First, let me get my pet peeve out of the way!.....It is a FOOTING not a FOOTER! You're an engineer, not a contractor working from the back of a pickup truck.
If you need to engage more of the slab for uplift resistance (code only gives you 6" prescriptively with WWF), then use hook bars into the footing.
You will only have 5ksf bearing every 48 inches, where the truss corresponds to a stud. Everywhere else, you have have less, with a low of 3.3ksf when split between two 16-inch spaced studs, assuming you have shear failure in the concrete at the edge of the thickened section/slab interface. If you reinforce across that interface (or increase the slab thickness to prevent shear failure), your bearing area increases and you can reach a point where bearing is no longer an issue and uplift is no longer an issue.

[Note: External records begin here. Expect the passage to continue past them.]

Calculations on the (100) surface of Mg8In3 (C2/m) (9.6 Å film) with mBEEF yield an electron work function of 3.82 eV.
With r²SCAN+rVV10, we obtain for the (001) facet of Ta-W-Al compound Ta₆W₅Al (Immm) (20.5 Å film) an electron work function of 5.09 eV.
With HSE12s+SOC, we obtain for the (311) facet of Te (Pm3̄m) (10.5 Å film) an electron work function of 4.97 eV. In the lab, Te (P3121) shows a work function of 4.72 eV.
Calculations on the (001) facet of LaBi₂Sb₂ (lanthanum bismuth antimonide) (Cmcm) (9.5 Å film) with r²SCAN yield an electron work function of 3.95 eV.
Calculations on the (101) facet of La-Cu-Ga compound La₂Cu₂Ga (P4/mbm) (5.2 Å film) with N12 yield an electron work function of 2.32 eV.
With vdW-DF-cx, we obtain for the (101̄0) facet of Mg-Ir-Cu-In compound Mg₃Ir₂CuIn₃ (P6̄2m) (6.6 Å film) an electron work function of 3.81 eV.
Calculations on the (100) facet of Mn-Ni compound MnNi₃ (I4/mmm) (8.8 Å film) with HSE (remark: doubtful) yield an electron work function of 4.31 eV.
Calculations on the (101̄0) facet of Rh-Pd-In compound RhPd₂In₆ (P3̄m1) (7.8 Å film) with r²SCAN yield an electron work function of 4.19 eV.
Calculations on the (112̄0) facet of ordered ScTe₀.₅Se₀.₅ (R3̄m) (13.8 Å film) with r²SCAN+D3(BJ) yield an electron work function of 3.20 eV.
Calculations on a slab cut parallel to the (100) plane of MgLa₂P₂ (magnesium lanthanum phosphide) (about 12 Å thick (on the ordered crystal's own axes), with Y for the outermost La) with GGA-PBEsol yield an electron work function of 2.96 eV.
Calculations on the (112̄0) facet of Ni-Cu-Al compound Ni₂CuAl₄ (R3m) (4.1 Å film) with r²SCAN+rVV10 yield an electron work function of 4.40 eV.
Calculations on a neutral antimony vacancy defect (site 5 of 6) in a sheet of Sb₆S₄Se₂Te₃ (30-atom cell) with LDA (remark: doubtful) yield an electron work function of 4.76 eV.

Experiment gives IrSi (Pnma) a work function of 5.08 eV (photoemission in UHV). The (010) surface of MnP-type IrSi (Pnma) (8.1 Å film) was studied in HSE06 hybrid DFT, where its work function φ equals 5.0 eV. Ba2Ga3Al4Ge (P-4m2) was studied in DFT (PBEsol), where its DOS near EF (about ±0.4 eV) equals 0.268 states/eV per atom. V_Ni^0 in Co2NiAl3 (P3m1) (supercell size: 54 atoms) was studied in r2SCAN meta-GGA (remark: doubtful: the cells may differ in a second way, such as a distortion that only some of them made, so their differences needn't come from the stated change), where its total spin moment ms of the cell equals 27.24 μ_B and its largest local spin magnetic moment μ_spin equals 1.805 μ_B. CaPdCuGa (R3m) was studied in r2SCAN meta-GGA, where its formation energy from the elements equals -0.5 eV per atom. Within WC, V_Pt^0 (4-fold site) in Y2MnPt3Si4 (P-4m2) (supercell size: 30 atoms) is found to have a DOS near EF (about ±0.4 eV) of 0.496 states/eV per atom, a spin polarization around the Fermi energy of -6.57 %, a total spin moment ms of the cell of 7.994 μ_B and a largest local spin magnetic moment μ_spin of 2.694 μ_B. Within DFT (PBEsol), Zn_Si (10-fold site) in W3Si4 (I4/mmm) (12.5% Zn-doped) is found to have a DOS near EF (about ±0.4 eV) of 0.298 states/eV per atom. Within TM, a (010)-oriented film of Hf2TiIrO8 (~10 Å thick ({110} of the parent tetragonal lattice)) is found to have a DOS near EF (about ±0.2 eV) of 0.235 states/eV per atom, a spin polarization around the Fermi energy of -79.94 % and a largest local spin magnetic moment μ_spin of 0.834 μ_B. Ba_i^0 in BaCrP2O7 (P-1) (44-atom supercell, elemental reference states) was studied in HSE06 hybrid DFT, where its E_f equals 3.2 eV.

| Crystal | Theory | r(Nb···H) of the scissile bond in the transition structure [Å] | abs(ν$_{imag}$) at the TS, rigid slab [1/cm] | q$_{ads}$(TS), net Bader charge [e] | E$_{ZPE}$(TS) − E$_{ZPE}$(IS) [eV] |
|---|---|---|---|---|---|
| the reaction NbH2(Cp)* → NbH(Cp)* + H* on Si-terminated NbSi2(10-12) | rev-vdW-DF2 | 2.45 | 289 | 0.04 | -0.04 |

Simulation summary

a free-standing (001) film of 6 cation layers cut from polar orthorhombic (Pca21) ZrO2, polar axis c, with 1 × (O replaced by 2 Cl) on each face per 27 Å² cell, faces named by its polarization as cut by r²SCAN on r²SCAN+rVV10 geometries (remark: not checked against measurements; the film left that phase as it relaxed, and what it became depends on the search; rough, as the bare film leaves this phase) -> energy change from the bare film (per O replaced by 2 Cl, taking up HCl and giving off H2O, negative if favorable) -0.962 eV
free-standing (001) slab of polar orthorhombic (Pca21) HfO$_2$ with 6 cation layers, c-axis polarization, 26 Å² cell, 1 H$_2$O added to each surface, 1 H⁺ relocated from the positively poled to the negatively poled surface by r²SCAN on r²SCAN+rVV10 geometries (remark: not checked against measurements; rough, as the bare film leaves this phase) -> energy change from the bare film (per cell, taking up H2O, negative if favorable) -2.647 eV
freestanding (100)-oriented tetragonal Hf$_{0.5}$Zr$_{0.5}$O$_2$ (P42/nmc) thin film with a thickness of 8 cation layers, Miller indices referred to a 3.6 × 3.6 × 5.2 Å cell, alternating Hf and Zr planes, 1 H$_2$O adsorbed per 37 Å² cell on each surface by PBEsol on r²SCAN+rVV10 geometries (remark: the same calculation in r2SCAN+rVV10 missed its lab check; it may have no barrier to the lower form; rough, as the bare film leaves this phase; only metastable) -> energy change from the bare film (per H2O taken up, negative if favorable) -1.322 eV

Simulation summary

## Na<sub>2</sub>TmReN<sub>4</sub> (space group Pmn2<sub>1</sub>)
r2SCAN shifted to the HSE06 gap results
remark: 4f levels left out
direct absorption edge (α = 1 μm⁻¹): 3.74 eV
theoretical energy difference ΔE (absorption onset minus band gap): 0.05 eV
direct absorption edge (α = 10 μm⁻¹): 3.90 eV
optical absorption coefficient for vertical transitions at a wavelength of 589 nm: 0.00 per μm
ideal solar conversion efficiency of a 0.5 micron thick PV cell without phonon-assisted absorption: 0.4 %

## Dy<sub>2</sub>GeBr<sub>2</sub> (space group P-3m1)
hybrid DFT (HSE06) results
remark: 4f levels left out
theoretical minimum vertical gap between the valence and conduction bands: 0.87 eV

## LaAu (space group Cmcm)
DFT (r2SCAN) results
absorption cross section per unit volume of a small sphere in water from 400 to 700 nm: 33 μm²/μm³
absorption cross section per unit volume of a small sphere in water from 700 to 1350 nm: 5.8 μm²/μm³

## ordered Mg<sub>2</sub>PtIn<sub>0.5</sub>Al<sub>0.5</sub> (space group P-6m2)
DFT (r2SCAN) results
real part of the dielectric constant at a wavelength of 633 nm: 2.6
imaginary part of the dielectric function at 633 nm: 18

## vanadium antimonate (space group P2<sub>1</sub>/c)
DFT (r2SCAN) results
magnetic moment: 0.00 μB per atom

## ZnIn4Ga5 (space group C2)
DFT (r2SCAN) results
imaginary part of the interband dielectric function at 0.5 eV: 210
imaginary part of the interband dielectric function at 0.75 eV: 135
imaginary part of the interband dielectric function at 1 eV: 104
imaginary part of the interband dielectric function at 1.25 eV: 76
imaginary part of the interband dielectric function at 1.5 eV: 47
imaginary part of the interband dielectric function at 2 eV: 23

## Ca<sub>2</sub>ScOsO<sub>6</sub> (space group P2<sub>1</sub>/c)
DFT (r2SCAN) results
rate of change of the band gap with pressure: -4.9 meV/GPa
theoretical bandgap volume deformation potential α<sub>V</sub>: 0.84 eV
theoretical volume deformation potential of the minimum direct band gap: 0.84 eV
logarithmic derivative of the magnetic moment with respect to volume: 0.11
bulk modulus: 172 GPa

## Sc<sub>4</sub>Ti<sub>2</sub>Si<sub>3</sub>C<sub>3</sub> (space group C2/c)
DFT (r2SCAN) results
average Bader volume per Sc atom: 10.5 Å³
average Bader volume per Ti atom: 9.2 Å³
average Bader volume per Si atom: 24.6 Å³
average Bader volume per C atom: 15.7 Å³

## NbRh (space group P2/m)
DFT (r2SCAN) results
plasma frequency ω<sub>p</sub>: 5.40 eV
square root of the mean-square Fermi velocity: 4.27 ×10⁵ m/s
electrical resistivity times electron MFP: 7.86 ×10⁻¹⁶ Ω m²
minimum plasma energy ħω_p: 4.09 eV
maximum plasma energy ħω_p: 6.07 eV
ρλ product along the best axis: 6.60 ×10⁻¹⁶ Ω m²

## Sr<sub>3</sub>Ni<sub>6</sub>Sb<sub>4</sub>P<sub>2</sub> (space group Immm)
DFT (r2SCAN) results
imaginary part of the interband dielectric function at 3 eV: 8.9
imaginary part of the interband dielectric function at 5 eV: 6.6

## AgCrF<sub>6</sub> (space group P-1)
r2SCAN + spin-orbit coupling results
Ag orbital moment for magnetization along [1 0.66 −0.55]: 0.049 μ_B
Cr orbital moment for magnetization along [1 0.66 −0.55]: -0.033 μ_B
Ag orbital moment for magnetization along [0.19 0.07 1]: 0.074 μ_B
Cr orbital moment for magnetization along [0.19 0.07 1]: -0.021 μ_B

## BaZn<sub>2</sub>SnGe (space group I4mm)
DFT (r2SCAN) results
average Bader volume per Ba atom: 26.8 Å³
average Bader volume per Zn atom: 18.4 Å³
average Bader volume per Sn atom: 29.5 Å³
average Bader volume per Ge atom: 25.8 Å³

Now for your slab.....I would not specify a 3-1/2 inch thick slab. With the sloppiness of residential construction and the fact that you will not likely have a flat and compacted subgrade, your slab thickness will vary quite a bit, increasing "random cracking" from drying shrinkage. I would suggest the following:
Minimum slab thickness: 5"
Tolerance for slab thickness: -1/4", +3/8"
Subgrade flatness tolerance: No more than 5/8" in 10 feet with no abrupt changes in subgrade flatness that exceeds 1/2" in 5 feet.
One of the fallacies of residential construction is that it is always assumed the quality doesn't have to match that of commercial construction! That makes no sense. Quality is quality....without regard to the class of construction. It costs no more to do it right! If you specify properly what should be done, then you can rest that you have complied with a reasonable standard of care. If you don't, you increase your liability.